Hi Richard. There are sites such as [ http://www.herrmann.me.uk/script/puzzles.htm ] which offer help with solving Suko and Sujiko puzzles, along with Master Sujiko. I’ve not offered such a facility myself for two reasons – 1. Because others can build this kind of programming better than I can, and 2. I think it takes away from the challenge when the solution is only a click away! Still, as they say, different strokes for different folks! I must say that your working method on this puzzle is very much the same as mine [ I work through each puzzle manually when creating them, to ensure that they can be played by humans, as well as machines 🙂 ]. I’m chuffed to see people still playing, and enjoying my puzzles, so thank you for that.

Thanks Jai, my main concern was to find a way of checking for duplicate solutions. I enjoy doing the Suko puzzles in the Times newspaper.

you can solve this quickly using the diagonals rule: a+j must equal 5 because 45-(23+18-1) =5 so a+j must 2,3 and j must be 3 and h is then 9 (12-3). the other diagonal is 45-(13+18-)=15 which must be 8,7 (the 9 is already found) then the rest follows quickly… about 1 minute!

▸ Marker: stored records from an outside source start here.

MnTiO2Br2 [Pmm2], -1% biaxial strain in the (001) plane / rev-vdW-DF2 / distance from oxygen to the furthest atom in its first coordination sphere: 2.095 Å / lattice strain perpendicular to the (001) planes: 0.841 %
Hf3SiO8 [C2/m], (010) biaxial strain, ε = +2% / DFT-PBE / distance from oxygen to the furthest atom in its first coordination sphere: 2.104 Å / lattice strain perpendicular to the (010) planes: -1.098 %
CdZn5O6 [Cm], (010) biaxial strain, ε = -3% / DFT-PBE / distance from oxygen to the furthest atom in its first coordination sphere: 2.187 Å / lattice strain perpendicular to the (010) planes: 3.552 %
Li2GaAlO4 [Pc], (001) biaxial strain, ε = +2% / DFT-PBEsol / distance from oxygen to the furthest atom in its first coordination sphere: 2.062 Å / lattice strain perpendicular to the (001) planes: -1.337 %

{"formula": "monoclinic HfO2", "sg": "P21/c", "case": "interstitial Ti, net spin 0 μB at charge +4 and 1 μB at charge +3", "xc": "HSE06", "remark": "such values missed their lab check", "relaxation energy (charge +4, from the geometry of charge +3) [eV]": 1.39, "Huang Rhys factor (charge +4, from the geometry of charge +3)": 39, "effective phonon energy (charge +4, along the +4/+3 configuration coordinate) [meV]": 31, "relaxation energy (charge +3, from the geometry of charge +4) [eV]": 1.29, "Huang Rhys factor (charge +3, from the geometry of charge +4)": 46, "effective phonon energy (charge +3, along the +4/+3 configuration coordinate) [meV]": 24}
Calculated properties

compound & space group & method & result \\
\hline
chalcopyrite CdSiAs2 & I-42d & HSE06 & min[E_CB2(k) − E_CB1(k)] for k near the CBM (HSE06, up to 5 eV) 0.14 eV \\
Zn2SiO5 & Imm2 & r2SCAN & K0 102 GPa \\
BaGeTeO6 & No. 149 & HSE06 & calculated bandgap 5.03 eV \\
GaSc3O6 & No. 148 & DD-r²SCANH with spin-orbit coupling & difference between the lowest direct and fundamental band gaps (E_dir − Eg) in DD-r2SCANH 0.11 eV \\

DFT results

DFT (r2SCAN) run on LiYbO2 (I41/amd) finished: shortest Li–O distance = 2.20 Å, shortest Yb–O distance = 2.20 Å
r2SCAN+rVV10 run on TlSbP2S6 (P21) finished: shortest P–S distance = 1.96 Å, shortest Sb–S distance = 2.56 Å, shortest Tl–S distance = 3.21 Å
r2SCAN+rVV10 run on SrCl2·6H2O (P321) finished: shortest O–H distance = 0.97 Å, shortest H–Cl distance = 2.22 Å, shortest Sr–O distance = 2.56 Å
r2SCAN+U run on UPO4Cl (Cmcm) finished: shortest P–O distance = 1.52 Å, shortest U–O distance = 2.21 Å, shortest U–Cl distance = 2.82 Å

Task: estimate the MS1 result for substitutional antimony on the tellurium site (SbTe) (next to 3 Ta) in TaHf2S4Te2 (P3m1) (1 in 8).
Answer: electronic DOS in a window of about ±0.4 eV centered on the Fermi energy 0.336 states/eV per atom

Task: estimate the DFT (r2SCAN) result for Ca4GeTe5 (I4/mmm).
Answer: theoretical VBM–CBM gap 1.22 eV

Task: estimate the PBEsol+D3(BJ) result for a neutral strontium vacancy (VSr) (site 1 of 2) in NaSr2LaS4 (sodium strontium lanthanum sulfide) (P2/m) (32-atom cell) (remark: doubtful: the moment doesn't fit the electron count, so bands are partly filled on this k-mesh).
Answer: theoretical maximum gap around the Fermi energy 1.714 eV and theoretical HOMO-LUMO gap 0.000 eV

Task: estimate the hybrid DFT (HSE06) result for Ti4Hf3C2N5 (R3m).
Answer: electronic DOS in a window of about ±0.4 eV centered on the Fermi energy 0.256 states/eV per atom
Computed values

Q: What does DFT-HSE06 give for magnesium orthogermanate (Mg2GeO4) [Imma]?
A: The calculated energy gap is 5.0 eV.
Experiment gives Mg2GeO4 (spinel, Fd-3m) an optical gap of 5.1 eV (film, spectroscopic ellipsometry).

{"compound": "Ca2MnRe3O16", "space_group": "Cm", "method": "DD-r2SCANH+SOC", "computed E_g [eV]": 5.26}
{"compound": "VSiO3", "space_group": "C2/c, no. 15", "method": "PBEsol+DMFT", "remark": "not the ground state", "computed E_g [eV]": 3.05}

compound; symmetry; theory; average Bader charge of Sr [e]; average Bader charge of Pd [e]; average Bader charge of Au [e]; average Bader charge of Al [e]
Al₄AuPdSr₂; Amm2, no. 38; r2SCAN; 1.34; -3.07; -3.27; 0.91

First-principles data

We ran HSE06+D3(BJ) on VSTe [P3m1] (remark: doubtful) and found that its GH is 16.70 GPa, its Hill-averaged Young's modulus is 44.21 GPa, its elastic stiffness coefficient c11 is 84.57 GPa, its elastic stiffness coefficient c12 is 59.44 GPa, its elastic stiffness coefficient c13 is 12.64 GPa and its elastic stiffness coefficient c33 is 61.09 GPa.
We ran r2SCAN on monoclinic C1 Cl1 O2 Pb1 [C2/m] (+2% (010) biaxial strain, out-of-plane dimension fixed) (remark: without LO-TO splitting) and found that its highest Γ-point phonon frequency is 1651 cm^-1.
When famatinite InGa3As4 (under an applied pressure of 3 GPa) is calculated with PBEsol (remark: without LO-TO splitting), the highest Γ-point phonon frequency is 280 cm^-1.
We ran HSE06 on orthorhombic Ag1 Cu1 Fr2 O4 [Amm2] and found that its a-axis length is 5.703 Å, its lattice parameter b is 5.497 Å, its lattice constant c is 12.50 Å, its mass density is 5.776 g/cm³, its mean nearest-neighbour distance is 2.142 Å and its average distance from O to its 2 nearest neighbors is 1.901 Å.
We ran r2SCAN on Al2CO [I-42d] and found that its me* is 0.38 m₀.
We ran PBEsol on BaAl2AgGe [I4mm] and found that its formation enthalpy is -0.40 eV/atom.
When monoclinic As2 Bi4 S1 Se3 [Cm] is calculated with SOGGA11, the formation enthalpy is -0.12 eV/atom.
When orthorhombic zinc aluminate [Cmcm] is calculated with r2SCAN+D3(BJ)-ATM, the formation enthalpy is -2.76 eV/atom. Experiment gives ZnAl2O4 (cubic, Fd-3m) a formation enthalpy of -2071.1 kJ/mol (298 K).
When orthorhombic C1 Ge1 Hf3 [Cmcm] is calculated with MACE-MPA-0 (machine-learned potential), the bulk modulus K is 164 GPa.
When tetragonal Au3 Ga4 Pt1 [P4/mmm] is calculated with PBEsol, the atomic volume is 16.3 Å³ per atom.
We ran PET-OMat-S+D3(BJ) (machine-learned potential) on orthorhombic Cd1 Ge1 Li2 Se2 Te2 [Fmm2] (+1% biaxial strain parallel to (010)) and found that its total energy per atom referenced to zero strain is 0.951 meV per atom and its average of the two in-plane principal stresses (tension taken as positive) is 0.561 GPa.
When hexagonal Cu1 In1 [P6_3/mmc] is calculated with BEEF-vdW (remark: without LO-TO splitting), the highest Γ-point phonon frequency is 210 cm^-1.
When orthorhombic Co5 Pt1 [Cmmm] is calculated with PBEsol, the atomic volume is 11.3 Å³ per atom.
When hexagonal lutetium oxysulfide [P6_3/mmc] is calculated with sX-LDA, the computed energy band gap is 3.60 eV. As measured, Lu2O2S (P-3m1) has a band gap of 4.48 eV (powder, diffuse reflectance).
We ran LDA on orthorhombic C2 Ge3 Si6 Sn1 [Fmm2] and found that its highest zone-center phonon frequency of the computed cell is 706.4 cm^-1.
We ran PET-OMAD-S (machine-learned potential) on tetragonal Ag1 Ba2 [I4/mmm] (remark: without LO-TO splitting) and found that its highest Γ-point phonon frequency is 88 cm^-1.
When monoclinic S2 Se4 Te1 Zn7 [Cm] (under +5.4% shear between [001] and [010]) is calculated with Stillinger-Weber (force field), the total energy per atom referenced to zero strain is 8.085 meV per atom and the shear stress τ is 2.116 GPa.
When trigonal Na1 Rh1 S2 [P-3m1] (uniaxial [11-20] strain of +1%) is calculated with r2SCAN, the minimum optical phonon frequency ω_min at the Γ point (imaginary modes negative) is 130.2 cm^-1, the orientationally averaged electronic relative permittivity εr,∞ is 9.604 and the directionally averaged long-wavelength refractive index is 3.099.
When orthorhombic C1 Hf1 N1 Zr1 [Pmn2_1] is calculated with PET-MAD-S 1.6 (machine-learned potential), the minimum optical phonon frequency ω_min at the Γ point (imaginary modes negative) is 57.06 cm^-1.
We ran TM on hexagonal Au5 Cu1 [P-62m] (constrained to the Au5Ag lattice) and found that its density of states N(E) averaged over approximately EF ± 0.2 eV is 0.310 states/eV per atom.
We ran vdW-DF2 on Mg3BN3 [P63/m] (at 12 GPa) and found that its computed smallest valence-to-conduction band gap at the same k-point is 3.227 eV.
When orthorhombic F6 N1 O2 V1 [Cmmm] (under an applied pressure of 1 GPa) is calculated with r2SCAN+D3(BJ) (remark: doubtful), the lattice parameter b is 6.553 Å, the minimum first-shell distance around N is 1.114 Å, the largest N–ligand distance in the first coordination shell is 1.114 Å and the volume change is -4.512 %.
When hexagonal Cu1 Sn1 [P6/mmm] is calculated with optB86b-vdW, the atomic volume is 19.4 Å³ per atom. Experimentally, Cu1 Sn1 (P63/mmc) has a volume of 19.33 Å³/atom (diffraction).
When rhombohedral Ga1 In2 N5 Sc2 [R-3m] is calculated with r2SCAN (remark: doubtful), the mean phonon thermal conductivity κph at a temperature of 300 K is 5.859 W/mK, the lattice thermal conductivity κ⊥ (normal to c) at 300 K is 6.814 W/mK, the phonon thermal conductivity along the c-axis at 300 K is 3.949 W/mK and the isotropic average of the lattice thermal conductivity tensor at 300 K in the absence of isotopic disorder is 5.874 W/mK.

I have played around with the effect of swapping pairs of numbers over in the Suko puzzle. I am trying to establish what constraints there are around the values of the four internal totals (e.g 13 18 23 18 in the puzzle above). I can get combinations such as (21,21,19,19) and (19,18,17,16) and (17,17,17,19), but am coming to the conclusion that it will not be possible to have an arrangement of digits which gives all four internal totals the same. Does anyone have either an example that it can be done or a proof that it cannot?